In the lean times following the war of 1812, financial troubles overtook Dr. Willard, and like many others, he lost his property. His wife, rising to the emergency, opened a girl's boarding school in her own home, "and from this time we find her enlisted in the plan for higher education for women, which when consummated was appropriately called the Magna Charta of the rights of women in matters of education." Finally, leading residents of Waterford, N. Y. induced her to move to that town, where she established a school for women. Her plan for the higher education of women had been endorsed by Governor DeWitt Clinton, who was very advanced for a politician of those days, while prominent men of the time also approved her ideas and aided her loyally in the fulfillment of her ambition. Two years after her school at Waterford had gained considerable notoriety, prominent

Trojans offered to furnish a building with the necessary grounds, if the school could be removed to Troy under Mrs. Willard's management. Troy's offer was finally accepted, and the Troy Female Seminary became a prominent and valuable feature in the school life of the state. Mrs. Willard, conscious of deficiencies, set to work and trained herself and her teachers to the highest degree of scholarly efficiency. No pains were too great for her to take in her chosen vocation, no educational field was too large for her to work in. From Troy Seminary, graduate teachers, often educated at Mrs. Willard's expense, were sent west and south and even into foreign countries. And it is safe to say that Mrs. Willard's influence on the characters and lives of these teachers did much, thru the spreading of her kindly and benign teachings, to soften the asperities and disagreeable features which even then attended the advent of a northerner south of Mason and Dixon's line.

For example, my mother, a graduate of the class of 1845, taught in one of South Carolina's most noted female seminaries, and only recently in an old-time autograph album, I read some of the kindliest of sentiments for their northern teacher, exprest by these southern belles of the "days befo' the Wah," when she left them to return to her friends in the north.

In its way, Troy Seminary was the pioneer in advanced education for women, and in teaching them how to teach, and it was not until the Troy school had been in successful operation for sixteen years that a similar institution was opened in Massachusetts.

Beginning in 1822, Mrs. Willard, who realized the serious lack of accurate schoolbooks, set to work to prepare textbooks which would meet, not only her own needs, but those of other schools. A list of her publications either as author, editor or collaborator is most interesting, for it shows the wide scope of this talented woman's unusual abilities. Geographies, histories, maps and physiological works were all the objects of her painstaking work, and when they were published they won the approbation of some of the most

noted critics of her time. Some of our modern schoolbook makers could learn much from her method of presenting her subjects.
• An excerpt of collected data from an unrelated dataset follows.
Relaxed structures: TiGeN2O

In TiGeN2O, one Ge atom in 6 was replaced by Al, Si or Ga. All runs used one cell of 30 atoms, in which the atoms and the lattice relaxed.

TiGeN2O (Cc), relaxed in r2SCAN:
{"group": "Cc", "cell": {"a": 9.784, "b": 5.996, "c": 5.242, "beta": 90.13}, "sites": [["Ge", "4a", 0.3222, 0.3542, 0.6242], ["N", "4a", 0.2226, 0.1274, 0.7689], ["N", "4a", 0.2823, 0.3813, 0.2849], ["O", "4a", 0.4967, 0.2969, 0.6747], ["Ti", "4a", 0.176, 0.1534, 0.1193]]}

Al substituting for Ge in TiGeN2O (Cc), 1 in 6, spin-polarized, relaxed in r2SCAN:
30
Lattice="-4.9182 -2.9993 5.2891 4.8776 -2.9983 5.2513 -0.0193 5.9797 5.26" pbc="T T T"
Ti 1.711 -0.915 3.249
Al -1.717 -0.912 3.302
O -0.015 -1.188 3.528
N -2.752 -2.251 4.085
N 2.761 -2.284 4.11
N -2.176 0.696 4.162
Ti -3.202 -2.079 5.9
Ge 3.126 -2.143 5.899
Ge -1.775 0.873 5.933
Ti 1.699 0.902 5.882
O -0.058 1.212 6.154
N -2.741 -3.757 6.691
N 2.726 -3.713 6.749
N 2.155 -0.783 6.672
N -2.72 2.244 6.711
N -2.163 -0.704 6.792
N 2.732 2.272 6.755
Ti 1.692 -0.941 8.521
Ge 3.122 2.106 8.535
Ge -1.778 -0.871 8.568
Ti -3.211 2.08 8.557
O -0.063 -1.213 8.831
N -2.74 -2.227 9.341
N 2.155 0.745 9.306
N -2.156 0.711 9.421
Ge -1.789 0.863 11.204
Ti 1.68 0.913 11.156
O -0.084 -4.795 11.446
O -0.077 1.197 11.469
O -0.09 -1.254 14.061

Al substituting for Ge in TiGeN2O (Cc), 1 in 6, spin-polarized, relaxed in PBEsol:
30
Lattice="-4.9155 -3.0023 5.2879 4.8859 -3.0015 5.2603 -0.014 5.9901 5.2663" pbc="T T T"
Al -1.725 -0.899 3.301
Ti 1.713 -0.906 3.253
O -0.008 -1.168 3.525
N -2.734 -2.263 4.091
N 2.751 -2.28 4.116
N -2.188 0.706 4.158
Ge 3.125 -2.152 5.912
Ti -3.197 -2.088 5.895
Ge -1.778 0.874 5.925
Ti 1.706 0.897 5.892
O -0.044 1.188 6.161
N -2.728 -3.755 6.698
N 2.176 -0.772 6.688
N -2.699 2.254 6.725
N 2.72 -3.721 6.757
N -2.172 -0.707 6.793
N 2.727 2.273 6.767
Ti 1.709 -0.938 8.536
Ge -1.771 -0.868 8.571
Ti -3.198 2.091 8.56
Ge 3.127 2.113 8.551
O -0.048 -1.199 8.828
N 2.175 0.744 9.329
N -2.726 -2.233 9.351
N -2.16 0.716 9.429
Ge -1.779 0.864 11.214
Ti 1.7 0.912 11.175
O -0.066 -4.818 11.438
O -0.057 1.183 11.477
O -0.068 -1.227 14.067

Al substituting for Ge in TiGeN2O (Cc), 1 in 6, spin-polarized, relaxed in HSE06:
30
Lattice="-4.907 -2.9761 5.288 4.8692 -2.9914 5.2437 -0.0327 5.9964 5.2822" pbc="T T T"
Ti 1.709 -0.9 3.24
O -0.017 -1.186 3.437
Al -1.717 -0.875 3.387
N -2.73 -2.254 4.104
N 2.739 -2.282 4.105
N -2.202 0.725 4.175
Ti -3.167 -2.065 5.902
Ge 3.144 -2.054 5.86
Ge -1.785 0.897 5.933
Ti 1.684 0.914 5.889
O -0.059 1.203 6.154
N -2.693 -3.725 6.703
N 2.142 -0.779 6.682
N -2.702 2.288 6.728
N 2.708 -3.655 6.77
N -2.177 -0.674 6.802
N 2.7 2.286 6.771
Ti 1.692 -0.931 8.541
Ge 3.103 2.13 8.547
Ge -1.783 -0.843 8.578
Ti -3.205 2.118 8.58
O -0.067 -1.167 8.826
N 2.153 0.763 9.333
N -2.738 -2.209 9.359
N -2.186 0.733 9.437
Ti 1.64 0.885 11.132
Ge -1.813 0.893 11.212
O -0.063 -4.807 11.439
O -0.077 1.202 11.453
O -0.093 -1.184 14.057

Si substituting for Ge in TiGeN2O (Cc), 1 in 6, relaxed in r2SCAN:
30
Lattice="-4.8736 -2.9734 5.215 4.8659 -2.9818 5.2029 -0.0115 5.968 5.2163" pbc="T T T"
Ti 1.659 -0.919 3.213
Si -1.721 -0.863 3.253
O -0.129 -1.157 3.465
N -2.634 -2.168 3.953
N 2.672 -2.289 4.107
N -2.116 0.625 4.064
Ti -3.153 -2.049 5.787
Ge -1.738 0.853 5.837
Ti 1.704 0.92 5.842
Ge 3.123 -2.119 5.874
O -0.047 1.246 6.121
N -2.728 -3.732 6.599
N 2.145 -0.76 6.626
N -2.737 2.201 6.593
N -2.106 -0.725 6.692
N 2.765 2.274 6.697
N 2.761 -3.679 6.777
Ti -3.141 2.098 8.441
Ge -1.738 -0.878 8.469
Ti 1.712 -0.947 8.461
Ge 3.13 2.116 8.476
O -0.041 -1.237 8.76
N -2.731 -2.229 9.218
N 2.188 0.739 9.238
N -2.115 0.717 9.297
Ge -1.732 0.889 11.073
Ti 1.722 0.937 11.07
O -0.04 -4.711 11.269
O -0.033 1.261 11.343
O -0.029 -1.138 13.987

Si substituting for Ge in TiGeN2O (Cc), 1 in 6, relaxed in PBEsol:
30
Lattice="-4.8723 -2.977 5.2097 4.8769 -2.9849 5.2095 -0.0048 5.9752 5.2173" pbc="T T T"
Ti 1.664 -0.913 3.217
Si -1.721 -0.863 3.251
O -0.119 -1.146 3.46
N -2.626 -2.176 3.956
N 2.67 -2.285 4.108
N -2.122 0.632 4.059
Ti -3.149 -2.059 5.783
Ge -1.737 0.852 5.836
Ti 1.713 0.915 5.846
Ge 3.129 -2.123 5.879
O -0.033 1.235 6.119
N -2.717 -3.731 6.602
N 2.162 -0.754 6.636
N -2.726 2.209 6.597
N -2.109 -0.733 6.688
N 2.767 2.271 6.698
N 2.763 -3.69 6.779
Ti -3.135 2.108 8.44
Ge -1.733 -0.876 8.468
Ti 1.724 -0.941 8.466
Ge 3.14 2.121 8.482
O -0.024 -1.225 8.758
N -2.716 -2.238 9.222
N 2.207 0.735 9.248
N -2.116 0.725 9.293
Ge -1.723 0.889 11.072
Ti 1.738 0.933 11.075
O -0.02 -4.731 11.266
O -0.012 1.249 11.34
O -0.007 -1.126 13.985

Si substituting for Ge in TiGeN2O (Cc), 1 in 6, relaxed in HSE06:
30
Lattice="-4.863 -2.9708 5.2173 4.8573 -2.9785 5.2074 -0.0098 5.9622 5.2198" pbc="T T T"
Ti 1.66 -0.914 3.22
Si -1.721 -0.861 3.256
O -0.123 -1.131 3.449
N -2.614 -2.174 3.968
N 2.649 -2.291 4.118
N -2.13 0.623 4.072
Ti -3.141 -2.051 5.793
Ge -1.739 0.851 5.842
Ti 1.707 0.914 5.849
Ge 3.113 -2.119 5.881
O -0.039 1.213 6.104
N -2.705 -3.719 6.618
N 2.163 -0.748 6.644
N -2.709 2.21 6.61
N -2.125 -0.718 6.704
N 2.737 2.277 6.71
N 2.737 -3.673 6.787
Ti -3.128 2.101 8.447
Ge -1.74 -0.874 8.475
Ti 1.716 -0.94 8.468
Ge 3.121 2.116 8.484
O -0.033 -1.205 8.739
N -2.706 -2.237 9.236
N -2.133 0.712 9.311
N 2.203 0.73 9.257
Ge -1.733 0.887 11.082
Ti 1.725 0.932 11.079
O -0.033 -4.737 11.254
O -0.026 1.23 11.325
O -0.021 -1.111 13.966

Ga substituting for Ge in TiGeN2O (Cc), 1 in 6, spin-polarized, relaxed in r2SCAN:
30
Lattice="-4.9245 -3.0083 5.298 4.8862 -3.0075 5.2624 -0.0184 5.9972 5.2695" pbc="T T T"
Ga -1.748 -0.905 3.309
Ti 1.735 -0.918 3.263
O 0.031 -1.233 3.569
N -2.807 -2.28 4.11
N 2.818 -2.279 4.106
N -2.179 0.753 4.182
Ti -3.205 -2.091 5.928
Ge 3.148 -2.136 5.897
Ti 1.707 0.904 5.889
Ge -1.769 0.882 5.953
O -0.049 1.202 6.177
N -2.734 -3.77 6.708
N 2.725 -3.725 6.715
N 2.17 -0.787 6.678
N -2.709 2.262 6.726
N -2.172 -0.696 6.805
N 2.727 2.282 6.766
Ti 1.693 -0.923 8.528
Ge 3.131 2.118 8.546
Ge -1.782 -0.867 8.583
Ti -3.227 2.075 8.573
O -0.063 -1.204 8.835
N 2.139 0.767 9.311
N -2.739 -2.226 9.359
N -2.163 0.713 9.439
Ge -1.799 0.863 11.221
Ti 1.669 0.903 11.16
O -0.077 -4.83 11.521
O -0.081 1.18 11.495
O -0.095 -1.303 14.054

Ga substituting for Ge in TiGeN2O (Cc), 1 in 6, spin-polarized, relaxed in PBEsol:
30
Lattice="-4.9215 -3.014 5.2978 4.892 -3.0099 5.2721 -0.0111 6.0094 5.2766" pbc="T T T"
Ga -1.757 -0.892 3.303
Ti 1.737 -0.907 3.267
O 0.036 -1.199 3.57
N -2.779 -2.293 4.116
N 2.798 -2.278 4.116
Ge 3.141 -2.151 5.914
Ti -3.2 -2.102 5.924
Ge -1.775 0.882 5.949
Ti 1.713 0.899 5.901
O -0.038 1.177 6.18
N -2.723 -3.771 6.716
N 2.719 -3.737 6.724
N 2.192 -0.774 6.695
N -2.69 2.268 6.743
N -2.18 -0.703 6.807
N 2.722 2.284 6.78
Ti 1.708 -0.917 8.543
Ge -1.776 -0.865 8.588
Ti -3.21 2.087 8.575
Ge 3.134 2.124 8.564
O -0.049 -1.191 8.831
N 2.16 0.764 9.336
N -2.722 -2.233 9.372
N -2.166 0.717 9.449
N 2.698 -2.253 9.452
Ge -1.786 0.862 11.234
Ti 1.695 0.905 11.184
O -0.061 -4.85 11.504
O -0.06 1.167 11.501
O -0.073 -1.269 14.068

Ga substituting for Ge in TiGeN2O (Cc), 1 in 6, spin-polarized, relaxed in HSE06:
30
Lattice="-4.9199 -3.0305 5.3131 4.8751 -3.017 5.2784 -0.0101 5.9823 5.2586" pbc="T T T"
Ga -1.724 -1 3.265
Ti 1.753 -0.93 3.275
O 0.053 -1.195 3.583
N 2.788 -2.302 4.132
N -2.801 -2.292 4.153
N -2.182 0.702 4.21
Ge 3.122 -2.175 5.924
Ti 1.721 0.903 5.882
Ti -3.214 -2.128 5.96
Ge -1.77 0.866 6.039
O -0.052 1.184 6.107
N -2.723 -3.789 6.745
N 2.683 -3.74 6.736
N 2.178 -0.771 6.691
N -2.185 -0.723 6.827
N -2.71 2.243 6.76
N 2.713 2.275 6.769
Ti 1.667 -0.89 8.497
Ge 3.129 2.096 8.545
Ge -1.796 -0.893 8.604
Ti -3.222 2.053 8.591
O -0.051 -1.203 8.802
N 2.157 0.724 9.313
N -2.698 -2.268 9.39
N -2.179 0.68 9.455
Ge -1.787 0.831 11.233
Ti 1.688 0.879 11.184
O -0.092 -4.873 11.537
O -0.068 1.128 11.455
O -0.093 -1.327 14.072
Relaxed structures: Ba2PdSn6

Films of Ba2PdSn6 with (10-10) faces were cut to different thicknesses. Each has the bulk's composition, and bare surfaces. Indices refer to the conventional cell of the ordered crystal (P-3m1). The in-plane lattice was held at the bulk's, and all atoms relaxed.

Ba2PdSn6 (P-3m1), relaxed in PBEsol:
{"group": "P-3m1", "cell": {"a": 6.861, "c": 6.079}, "sites": [["Ba", "2d", "1/3", "2/3", 0.8309], ["Pd", "1a", 0, 0, 0], ["Sn", "6i", 0.1672, 0.3344, 0.3134]]}

Ba2PdSn6 (P-3m1), relaxed in r2SCAN+SOC:
{"group": "P-3m1", "cell": {"a": 7.056, "c": 6.104}, "sites": [["Ba", "2d", "1/3", "2/3", 0.8297], ["Pd", "1a", 0, 0, 0], ["Sn", "6i", 0.1617, 0.3234, 0.3148]]}

The (10-10) surface of Ba2PdSn6 (P-3m1), 5.9 Å film, relaxed in r2SCAN:
9
Lattice="7.0517 0 0 0 6.1143 0 0 0 16.9737" pbc="T T F"
Sn 3.526 4.224 6.46
Ba 0 5.026 6.639
Sn 1.907 1.966 7.456
Sn 5.144 1.966 7.456
Pd 3.526 0 8.487
Sn 1.907 4.149 9.518
Sn 5.144 4.149 9.518
Ba 0 1.088 10.335
Sn 3.526 1.89 10.514

The (10-10) surface of Ba2PdSn6 (P-3m1), 5.9 Å film, relaxed in PBEsol:
9
Lattice="6.8607 0 0 0 6.0792 0 0 0 16.9737" pbc="T T F"
Sn 3.43 4.204 6.474
Ba 0 5.007 6.626
Sn 1.801 1.944 7.471
Sn 5.06 1.944 7.471
Pd 3.43 0 8.487
Sn 1.801 4.135 9.503
Sn 5.06 4.135 9.503
Ba 0 1.072 10.348
Sn 3.43 1.876 10.499

The (10-10) surface of Ba2PdSn6 (P-3m1), 5.9 Å film, relaxed in r2SCAN+SOC:
9
Lattice="7.0562 0 0 0 6.104 0 0 0 16.9737" pbc="T T F"
Sn 3.528 4.22 6.455
Ba 0 5.014 6.641
Sn 1.911 1.963 7.455
Sn 5.145 1.963 7.455
Pd 3.528 0 8.487
Sn 1.911 4.141 9.519
Sn 5.145 4.141 9.519
Ba 0 1.09 10.332
Sn 3.528 1.884 10.519

The (10-10) surface of Ba2PdSn6 (P-3m1), 11.9 Å film, relaxed in r2SCAN:
18
Lattice="7.0517 0 0 0 6.1143 0 0 0 22.9153" pbc="T T F"
Sn 3.526 4.304 6.532
Ba 0 5.054 6.565
Sn 1.978 1.91 7.399
Sn 5.073 1.91 7.399
Pd 3.526 6.088 8.689
Sn 1.788 4.14 9.449
Sn 5.263 4.14 9.449
Ba 0 1.047 10.41
Sn 3.526 1.943 10.54
Sn 0 4.171 12.375
Ba 3.526 5.067 12.505
Sn 1.738 1.975 13.466
Sn 5.314 1.975 13.466
Pd 0 0.026 14.226
Sn 1.548 4.205 15.517
Sn 5.504 4.205 15.517
Ba 3.526 1.06 16.35
Sn 0 1.81 16.383

The (10-10) surface of Ba2PdSn6 (P-3m1), 11.9 Å film, relaxed in PBEsol:
18
Lattice="6.8607 0 0 0 6.0792 0 0 0 22.9153" pbc="T T F"
Sn 3.43 4.272 6.597
Ba 0 5.036 6.617
Sn 1.864 1.891 7.459
Sn 4.997 1.891 7.459
Pd 3.43 6.056 8.721
Sn 1.695 4.123 9.49
Sn 5.165 4.123 9.49
Ba 0 1.043 10.448
Sn 3.43 1.923 10.577
Sn 0 4.156 12.338
Ba 3.43 5.036 12.468
Sn 1.735 1.956 13.425
Sn 5.126 1.956 13.425
Pd 0 0.023 14.194
Sn 1.567 4.188 15.456
Sn 5.294 4.188 15.456
Ba 3.43 1.043 16.299
Sn 0 1.807 16.318

The (10-10) surface of Ba2PdSn6 (P-3m1), 11.9 Å film, relaxed in r2SCAN+SOC:
18
Lattice="7.0562 0 0 0 6.104 0 0 0 22.9153" pbc="T T F"
Sn 3.528 4.299 6.527
Ba 0 5.041 6.564
Sn 1.98 1.907 7.396
Sn 5.076 1.907 7.396
Pd 3.528 6.079 8.686
Sn 1.791 4.133 9.448
Sn 5.266 4.133 9.448
Ba 0 1.048 10.409
Sn 3.528 1.94 10.54
Sn 0 4.164 12.375
Ba 3.528 5.056 12.506
Sn 1.738 1.971 13.467
Sn 5.319 1.971 13.467
Pd 0 0.025 14.229
Sn 1.548 4.197 15.519
Sn 5.508 4.197 15.519
Ba 3.528 1.063 16.351
Sn 0 1.805 16.388

The (10-10) surface of Ba2PdSn6 (P-3m1), 17.8 Å film, relaxed in r2SCAN:
27
Lattice="7.0517 0 0 0 6.1143 0 0 0 28.8568" pbc="T T F"
Sn 3.526 4.286 6.422
Ba 0 5.053 6.462
Sn 1.96 1.915 7.305
Sn 5.092 1.915 7.305
Pd 3.526 6.09 8.554
Sn 1.784 4.146 9.343
Sn 5.268 4.146 9.343
Ba 0 1.047 10.328
Sn 3.526 1.952 10.401
Sn 0 4.203 12.427
Ba 3.526 5.079 12.401
Sn 1.695 1.932 13.432
Sn 5.357 1.932 13.432
Pd 0 0 14.428
Sn 1.695 4.182 15.425
Sn 5.357 4.182 15.425
Sn 0 1.912 16.43
Ba 3.526 1.035 16.456
Sn 3.526 4.162 18.456
Ba 0 5.067 18.529
Sn 1.784 1.969 19.514
Sn 5.268 1.969 19.514
Pd 3.526 0.025 20.303
Sn 1.96 4.199 21.552
Sn 5.092 4.199 21.552
Ba 0 1.062 22.394
Sn 3.526 1.828 22.435

The (10-10) surface of Ba2PdSn6 (P-3m1), 17.8 Å film, relaxed in PBEsol:
27
Lattice="6.8607 0 0 0 6.0792 0 0 0 28.8568" pbc="T T F"
Sn 3.43 4.268 6.609
Ba 0 5.031 6.593
Sn 1.86 1.884 7.457
Sn 5 1.884 7.457
Pd 3.43 6.055 8.721
Sn 1.679 4.126 9.483
Sn 5.181 4.126 9.483
Ba 0 1.031 10.432
Sn 3.43 1.937 10.555
Sn 0 4.181 12.423
Ba 3.43 5.043 12.444
Sn 1.707 1.911 13.433
Sn 5.154 1.911 13.433
Pd 0 0 14.428
Sn 1.707 4.168 15.424
Sn 5.154 4.168 15.424
Ba 3.43 1.037 16.413
Sn 0 1.899 16.433
Sn 3.43 4.142 18.302
Ba 0 5.048 18.425
Sn 1.679 1.954 19.374
Sn 5.181 1.954 19.374
Pd 3.43 0.024 20.135
Sn 1.86 4.195 21.399
Sn 5 4.195 21.399
Sn 3.43 1.811 22.248
Ba 0 1.048 22.263

The (10-10) surface of Ba2PdSn6 (P-3m1), 17.8 Å film, relaxed in r2SCAN+SOC:
27
Lattice="7.0562 0 0 0 6.104 0 0 0 28.8568" pbc="T T F"
Sn 3.528 4.275 6.411
Ba 0 5.035 6.46
Sn 1.961 1.908 7.299
Sn 5.096 1.908 7.299
Pd 3.528 6.076 8.544
Sn 1.788 4.135 9.338
Sn 5.268 4.135 9.338
Ba 0 1.047 10.326
Sn 3.528 1.943 10.397
Sn 0 4.195 12.426
Ba 3.528 5.066 12.4
Sn 1.697 1.928 13.432
Sn 5.359 1.928 13.432
Pd 0 0 14.428
Sn 1.697 4.176 15.425
Sn 5.359 4.176 15.425
Sn 0 1.909 16.43
Ba 3.528 1.038 16.457
Sn 3.528 4.161 18.46
Ba 0 5.057 18.531
Sn 1.788 1.969 19.519
Sn 5.268 1.969 19.519
Pd 3.528 0.028 20.313
Sn 1.961 4.196 21.558
Sn 5.096 4.196 21.558
Ba 0 1.069 22.396
Sn 3.528 1.829 22.446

Her influence was felt not only at home, but abroad, and among the most important of her efforts were those which resulted in the establishment of a girl's school in Athens, Greece, about 1831, a project to which she contributed largely of her time and her money.

In 1838 she gave over the management of her seminary to her son and his wife, the latter of whom had for many years been the vice-principal. When failing health compelled her to give up her work and to retire to her native town of Berlin, she assumed, at the urgent request of her townspeople as stated in her letter, the duties of a town superintendent of schools. "In her study of the Berlin common schools," a biographer says, "she recognized the defects of their then restricted methods. With her wonted zeal she set herself to stirring up teachers, common councils and legislators, thereby creating an enthusiasm which materially aided the cause of the normal school, now so potent thruout the country."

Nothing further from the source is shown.